I ran a leadership workshop for some law students and lived to tell the tale.

And it’s a good tale, I think.

Our law school like, I suspect, many law schools, talks a lot about producing leaders for the legal profession and beyond.  But as a school, we don’t do anything to teach our students how to be or to become leaders.  Again, I suspect that mine is not the only law school to suffer from a “leadership education deficit,” or LED.  One might question whether leadership development is the sort of thing that law schools should do.  I don’t; I think that leadership development should be part of all professional education — even that it should be part of all education, period.  Judging from the posters that I see on college campuses, I’m not alone.  In the context of law schools in particular, I’m not alone.  Deborah Rhode and Amanda Packel from Stanford recently published a set of materials on leadership for legal educators. The book is called “Leadership: Law, Policy, and Management,” and you can buy it from Aspen.

When I ran my leadership workshop, I didn’t use that book.  It is a book about leadership — theories of leadership, problems and challenges facing leaders, and illustrations from the lives of leaders past and present — but not a book on how to lead, or to be a leader.  It is a solid, well-constructed, thoughtful, and suitably broad tome that covers leadership like few teaching texts do, and for the benefit of law students, it covers leadership in a style and a format that law students are familiar with.  Some primary or secondary reading, then some questions, then a hypothetical problem or two.  But no one will come away from the text, or from a course based on the text, inspired to find that they have a basic toolkit for leading an organization or a group.  The book won’t enable them — here’s my working definition of leadership — to identify and share a vision, and inspire others to participate in making that vision a reality.

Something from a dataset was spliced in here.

Simulation summary

We ran r2SCAN on r2SCAN+rVV10 geometries on an O atom (in CO2; bonded to C; accepting 2 H bonds from N) of reacted CO2 (turned into CH2NO2 (with NH2 from the slab, on Si)) on amorphous Si₃N₄ with areal densities of 4.3 × 10¹⁴ NH₂/cm² and 4.3 × 10¹⁴ NH/cm² (adsorbate coverage of 0.86 per nm²) (remark: one small patch, and a learned potential made the glass; the surface is metastable, as it has a lower form; other products may be lower) and found that its ground-state Bader charge of O is -1.23 e, its net Bader charge of the core-ionized oxygen atom, core-hole charge included is -0.68 e and its increase in the adsorbate's Bader electron population with the core hole (an overestimate of the charge transfer) is 0.35. We ran r²SCAN on the Pt(Ga) defect in InGaZnO₄ (indium gallium zinc oxide) (P2/m) (Ga and Zn ordered in rows, charge +1, atom: O with 1 Pt at 1.97 Å, 2 Zn at 2.03 to 2.06 Å and 1 Ga at 2.19 Å, 2.0 Å from the defect) and found that its ground-state Bader charge of O is -1.00 e. When the (Hᵢ–V(Zr)) defect complex in ordered Hf₀.₅Zr₀.₅O₂ (Pc) (polar orthorhombic phase, alternating Hf/Zr (001) layers, charge state -3) is calculated with r²SCAN, the atoms-in-molecules (AIM) charge of one oxygen atom 3.1 Å from the defect's center is -1.32 e, the atoms-in-molecules (AIM) charge of one hafnium atom 3.2 Å from the defect's center is 2.65 e, the atoms-in-molecules (AIM) charge of one oxygen atom 3.3 Å from the defect's center is -1.32 e, the atoms-in-molecules (AIM) charge of one zirconium atom 3.3 Å from the defect's center is 2.66 e, the atoms-in-molecules (AIM) charge of one oxygen atom 3.4 Å from the defect's center is -1.33 e and the atoms-in-molecules (AIM) charge of one hafnium atom 3.4 Å from the defect's center is 2.65 e. When an O atom (in C12H15HfO; bonded to H and Hf, and to Hf of the surface; donating an H bond to O) of the adsorbed product of the step O-Hf(MeCp)2(OMe)* + H2O → O-Hf(MeCp)2(OH)* + MeOH (earlier: Hf(MeCp)2Me(OMe) binds at O-H and loses Me as CH4) on hydroxylated monoclinic HfO₂ (1̄11) facet with 2.3 terminal OH and 2.3 μ-OH groups per nm² (adsorbate coverage of 0.76 per nm²) is calculated with r2SCAN on r2SCAN+rVV10 geometries (remark: the product may have lower forms), the ground-state Bader charge of O is -1.33 e, the net Bader charge of the core-ionized oxygen atom, core-hole charge included is -0.88 e and the increase in the adsorbate's Bader electron population with the core hole (an overestimate of the charge transfer) is 0.21. We ran r²SCAN on the V(O) defect in bixbyite Sc₂O₃ (charge 0, atom: O with 4 Sc at 2.10 to 2.14 Å, 2.7 Å from the defect) (remark: leaves out electrons in basins with no nucleus) and found that its ground-state Bader charge of O is -1.40 e and its change in O Bader charge relative to the perfect crystal is -0.02 e. When a surface O atom (bonded to 3 Mo, and to Si of the adsorbate; 0.3 Å above the adsorbate-free surface's top heavy atom) beside reacted SiMe3(OEt) (split into C3H9Si (on O) and C2H5O (on Mo)) on Mo(110)-(2×1) with 0.5 ML of O in threefold hollow sites (adsorbate coverage of 0.89 per nm²) is calculated with r2SCAN on r2SCAN+rVV10 geometries (remark: other products may be lower), the ground-state Bader charge of O is -1.43 e and the net Bader charge of the core-ionized oxygen atom, core-hole charge included is -0.91 e. We ran r²SCAN on the (Hᵢ–Zn(Ga)) defect complex in beta-Ga₂O₃ (C2/m) (charge 0, on the Ga site with 4 O at 1.84 to 1.87 Å, atom: O with 1 H at 1.03 Å, 2 Ga at 1.90 to 2.03 Å and 1 Zn at 2.05 Å, 1.0 Å from the defect) and found that its ground-state Bader charge of O is -1.32 e and its change in O Bader charge relative to the perfect crystal is -0.02 e. We ran r²SCAN on an O atom (bonded to 1 Ta at 1.88 Å and 1 Hf at 2.04 Å with an angle of 109°; 1.8 Å into the amorphous HfO2 from the electrode's outer plane) in a stack of TaN(001)/amorphous HfO₂/TaN(001) with an excess of 4.8 O atoms nm⁻² (remark: one small model of the interface; the stack has a lower, rebuilt form) and found that its ground-state Bader charge of O is -1.22 e and its screening charge (electrons gained) on the core-hole atom in bands within roughly 1 eV of E_F is -0.02. We ran r²SCAN on interstitial C in α-Al2O3 (R-3c) (charge +2) (remark: metastable, as the same atoms form a lower defect) and found that its atoms-in-molecules (AIM) charge of one oxygen atom 3.9 Å from the defect's center is -1.67 e and its atoms-in-molecules (AIM) charge of one oxygen atom 4.1 Å from the defect's center is -1.67 e. We ran r²SCAN on O trapped at a vacancy in Zr (P63/mmc) (O next to 5 Zr) and found that its q_Bader(O) is -1.45 e and its QTAIM atomic basin volume of O is 11.8 Å3. We ran r2SCAN on r2SCAN+rVV10 geometries on an O atom (in C4H12HfO4; bonded to C and Hf; O-C 1.40 Å, O-Hf 1.95 Å) of reacted Hf(OMe)4 (inserted into a surface Ge-Si bond) on Si0.5Ge0.5(100)-(2×1), with one H on each dimer atom (coverage 0.82 per nm²) (remark: one random arrangement of the alloy; other products may be lower) and found that its ground-state Bader charge of O is -1.22 e, its net Bader charge of the core-ionized oxygen atom, core-hole charge included is -0.71 e and its increase in the adsorbate's Bader electron population with the core hole (an overestimate of the charge transfer) is 0.23. We ran r²SCAN on the Hᵢ defect in rhombohedral perovskite LaAlO₃ (net charge +1 e) and found that its atoms-in-molecules (AIM) charge of one oxygen atom 1.0 Å from the defect's center is -1.48 e, its atoms-in-molecules (AIM) charge of one oxygen atom 1.7 Å from the defect's center is -1.54 e, its atoms-in-molecules (AIM) charge of one aluminum atom 2.0 Å from the defect's center is 2.51 e, its atoms-in-molecules (AIM) charge of one oxygen atom 2.2 Å from the defect's center is -1.56 e, its atoms-in-molecules (AIM) charge of one aluminum atom 2.4 Å from the defect's center is 2.52 e and its average Bader charge of 2 La atoms 2.4 Å from the defect center is 2.13 e. When the Sc(Sn) defect in rutile SnO₂ (P4₂/mnm) (charge -1, atom: O with 2 Sn at 2.02 to 2.04 Å and 1 Sc at 2.10 Å, 2.1 Å from the defect) is calculated with r²SCAN, the ground-state Bader charge of O is -1.31 e and the change in O Bader charge relative to the perfect crystal is -0.02 e. We ran r2SCAN on r2SCAN+rVV10 geometries on a surface O atom (bonded to 2 Zr, and to Mo of the adsorbate; 0.9 Å below the adsorbate-free surface's top heavy atom) beside the adsorbed product of the step O-H* + MoO2Cl2 → O-MoO2Cl* + HCl on hydroxylated monoclinic ZrO₂ (001) facet with 7.5 μ-OH groups per nm² (adsorbate coverage of 0.93 per nm²) (remark: the product may have lower forms) and found that its ground-state Bader charge of O is -1.29 e and its net Bader charge of the core-ionized oxygen atom, core-hole charge included is -0.81 e. When O at a vacancy trap on the Ti sublattice of Ti₂AlC (titanium aluminum carbide) (P6₃/mmc) (O coordinated by 3 Ti, one Al displaced from its lattice site onto the Ti sublattice) is calculated with r²SCAN, the q_Bader(O) is -1.25 e and the QTAIM atomic basin volume of O is 13.8 Å3. When Oᵢ diffusion in TaN (tantalum nitride) (P6̄m2) (at the top of the highest barrier on the 3D diffusion pathway, 1 N and 3 Ta neighboring O) is calculated with r²SCAN, the q_Bader(O) is -1.04 e and the QTAIM atomic basin volume of O is 7.4 Å3. We ran r2SCAN on r2SCAN+rVV10 geometries on a surface O atom (bonded to H and Zn, and to In of the adsorbate; donating an H bond to O; 0.6 Å above the adsorbate-free surface's top heavy atom; one of 2 alike) beside reacted InMe3 (split into C2H6In (on O) and CH3 (on Zn)) on hydroxylated wurtzite ZnO(0001) (5.6 bridging OH/nm²) (adsorbate coverage of 0.92 per nm²) (remark: the slab has an unscreened polarization field; other products may be lower) and found that its ground-state Bader charge of O is -1.32 e and its net Bader charge of the core-ionized oxygen atom, core-hole charge included is -1.02 e. When a surface O atom (bonded to 3 In; 1.4 Å below the surface's top heavy atom; one of 3 alike) of fluorinated bixbyite In₂O₃(111) slab with 10.1 F atoms per nm² of surface is calculated with r2SCAN on r2SCAN+rVV10 geometries (remark: one of several forms of this termination), the ground-state Bader charge of O is -1.21 e, the net Bader charge of the core-ionized oxygen atom, core-hole charge included is -0.76 e and the full span of initial-state O 1s XPS shifts within the set of like atoms (highest − lowest) is 0.53 eV. We ran r²SCAN on the (V(N)–B(Si)) defect complex in sinoite (Si₂N₂O) (charge 0, atom: O with 1 B at 1.38 Å and 1 Si at 1.65 Å, 1.4 Å from the defect) and found that its ground-state Bader charge of O is -1.63 e and its change in O Bader charge relative to the perfect crystal is 0.01 e. We ran r2SCAN on r2SCAN+rVV10 geometries on an O atom (bonded to 2 H, and to Ir of the surface) of intact adsorbed H2O on p(2×2)-O/Ir(111) (0.25 ML, fcc hollow) (adsorbate coverage of 0.98 per nm²) and found that its ground-state Bader charge of O is -1.23 e, its net Bader charge of the core-ionized oxygen atom, core-hole charge included is -0.91 e and its increase in the adsorbate's Bader electron population with the core hole (an overestimate of the charge transfer) is 0.35. When an O atom (bonded to C; 4.1 Å above the adsorbate-free surface's top heavy atom) of intact adsorbed Mo(CO)6 on bare Si(100) p(2×2) surface with tilted dimers (adsorbate coverage of 0.85 per nm²) is calculated with r2SCAN on r2SCAN+rVV10 geometries (remark: at best metastable, as a reacted form is lower; less sure, as electrons probably drifted into a level that the hole pulls down), the net Bader charge of the core-ionized oxygen atom, core-hole charge included is -0.68 e and the increase in the adsorbate's Bader electron population with the core hole (an overestimate of the charge transfer) is 0.33. When an O atom (bonded to O of the surface; accepting 2 H bonds from O) of adsorbed atomic O on OH-terminated 4H-SiC(0001) (one OH per surface Si atom) (adsorbate coverage of 1.02 per nm²) is calculated with r2SCAN on r2SCAN+rVV10 geometries (remark: an idealized termination; at best metastable, as a reacted form is lower), the ground-state Bader charge of O is -0.51 e. We ran r²SCAN on the La(Sr) defect in tetragonal SrTiO₃ (net charge +1 e) and found that its average Bader charge of 3 O atoms 2.6 Å from the defect center is -1.31 e, its average Bader charge of 4 O atoms 2.7 Å from the defect center is -1.30 e, its average Bader charge of 3 O atoms 2.8 Å from the defect center is -1.30 e, its average Bader charge of 2 O atoms 2.9 Å from the defect center is -1.30 e, its average Bader charge of 3 Ti atoms 3.4 Å from the defect center is 2.29 e and its average Bader charge of 6 Sr atoms 3.9 Å from the defect center is 1.63 e. We ran r2SCAN on r2SCAN+rVV10 geometries on an O atom (bonded to C, and to Si of the surface) of intact adsorbed MeCHO on SiO₂ (amorphous, dried, strained and exposed Si, free OH: 1.4/nm²) (adsorbate coverage of 0.69 per nm²) (remark: one small patch, and a learned potential made the glass; the surface is metastable, as it has a lower form; at best metastable, as a reacted form is lower) and found that its ground-state Bader charge of O is -1.26 e. We ran r²SCAN on the Si(Hf) defect in zircon-type HfSiO₄ (charge -2, atom: O with 1 Si at 1.59 Å and 1 Hf at 2.06 Å, 2.6 Å from the defect) and found that its ground-state Bader charge of O is -1.47 e and its change in O Bader charge relative to the perfect crystal is 0.01 e. When an O atom (bonded to Mo, and to Ti of the surface) of intact adsorbed MoO2Cl2 on bare (101) surface of anatase TiO₂ (adsorbate coverage of 0.86 per nm²) is calculated with r2SCAN on r2SCAN+rVV10 geometries (remark: partly dissociated, with a bond stretched by over 18%), the ground-state Bader charge of O is -0.94 e, the net Bader charge of the core-ionized oxygen atom, core-hole charge included is -0.63 e and the increase in the adsorbate's Bader electron population with the core hole (an overestimate of the charge transfer) is 0.29. We ran r²SCAN on the (V(Ge)–F(O)) defect complex in rutile GeO₂ (P4₂/mnm) (net charge -3 e) and found that its atoms-in-molecules (AIM) charge of one oxygen atom 3.0 Å from the defect's center is -1.27 e, its atoms-in-molecules (AIM) charge of one germanium atom 3.2 Å from the defect's center is 2.55 e, its average Bader charge of 3 O atoms 3.5 Å from the defect center is -1.30 e, its atoms-in-molecules (AIM) charge of one germanium atom 3.5 Å from the defect's center is 2.58 e and its atoms-in-molecules (AIM) charge of one germanium atom 4.3 Å from the defect's center is 2.57 e. We ran r2SCAN on r2SCAN+rVV10 geometries on an O atom (in ClMoO2; bonded to Mo, and to Ti of the surface; one of 2 alike) of the adsorbed product of the step MoO2Cl2 → MoO2Cl* + Cl* on clean TiN(100) surface (adsorbate coverage of 0.86 per nm²) (remark: the product may have lower forms) and found that its ground-state Bader charge of O is -1.04 e, its net Bader charge of the core-ionized oxygen atom, core-hole charge included is -0.71 e, its increase in the adsorbate's Bader electron population with the core hole (an overestimate of the charge transfer) is 0.80 and its full span of initial-state O 1s XPS shifts within the set of like atoms (highest − lowest) is 0.21 eV. We ran r²SCAN on the V(O) defect in zircon (ZrSiO₄) (charge 0, atom: O with 1 Si at 1.65 Å and 2 Zr at 2.14 to 2.24 Å, 2.4 Å from the defect) (remark: the vacancy's electrons may be shared out unevenly) and found that its ground-state Bader charge of O is -1.49 e and its change in O Bader charge relative to the perfect crystal is -0.01 e. When an O atom (bonded to Cr; one of 2 alike) of gaseous dichlorodioxochromium (CrO2Cl2) (isolated molecule) is calculated with r2SCAN on r2SCAN+rVV10 geometries, the ground-state Bader charge of O is -0.58 e and the net Bader charge of the core-ionized oxygen atom, core-hole charge included is -0.39 e. We ran r2SCAN on r2SCAN+rVV10 geometries on an O atom (bonded to H and C, and to Ti of the surface) of intact adsorbed HCOOH on bare C54-TiSi2(001) (coverage 0.64 per nm²) (remark: the thin slab distorts; the surface is metastable, as it has a lower form) and found that its ground-state Bader charge of O is -1.20 e, its net Bader charge of the core-ionized oxygen atom, core-hole charge included is -0.78 e and its increase in the adsorbate's Bader electron population with the core hole (an overestimate of the charge transfer) is 0.49. When an O atom (bonded to 1 W at 1.97 Å and 2 Hf at 2.02 to 2.07 Å; 2.0 Å into the monoclinic HfO2(010) from the electrode's outer plane) in a stack of monoclinic HfO2(010) between W(110) electrodes is calculated with r²SCAN (remark: one small model of the interface), the ground-state Bader charge of O is -1.28 e and the screening charge (electrons gained) on the core-hole atom in bands within roughly 1 eV of E_F is -0.03.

What I was trying to do, in other words, was (and is) to give a group of students precisely that kind of leadership toolkit.  There is a ton of leadership literature out there to explore; the exploration can come later.

For new lawyers who anticipate marching off to a law office somewhere and executing instructions faithfully on behalf of senior lawyers and clients, “developing a vision and inspiring others to share and participate in making that vision a reality” is not the sort of thing that sounds relevant.  But scale that idea up, then scale it down, from large enterprises to an enterprise of one, and it starts to take shape as a potential piece of a lawyer’s personal and professional paths.

That was my intuition, anyway, and over the course of a morning with a small group of students I got enough positive reinforcement that I’m inclined to pursue the workshop idea again.  The workshop came about because again this year, I was solicited by our school’s public interest student organization to donate something to the annual auction.  Most of my colleagues donate dinners or rounds of golf or something else that’s fun and social.  I offered a leadership workshop, which I regarded as fun and social and … useful.  I don’t know what the auction price was, but let us assume that my colleagues who offered to bowl with students generated more money for the public interest fellows.  At least the students who bought the workshop got a visit to my house (nothing fun there), and some fruit and homemade pastries for breakfast (that counted for something, I think).

I’ll skip over the details of the session itself but would be happy to share offline with law faculty who’d like to pursue something similar.  In broad outline, seven students spent the morning with me, sharing stories of their own leadership experiences and challenges, listening to me share mine, and watching and deconstructing some well-chosen film clips — some fiction, some not.  There was homework.  Before the workshop, each of the students was given a copy of Jim Collins’s Good to Great, a book that has more than its share of B-school management jargon but, if used in the right way and with the right additional material, that is a highly thought-provoking and effective tool for getting people to see themselves in a different light.  And that was the goal of the morning:  to get the students to think of themselves in new ways, both in the short term (say, relative to roles in student organizations) and in the longer term (say, relative to other volunteer engagement or career development).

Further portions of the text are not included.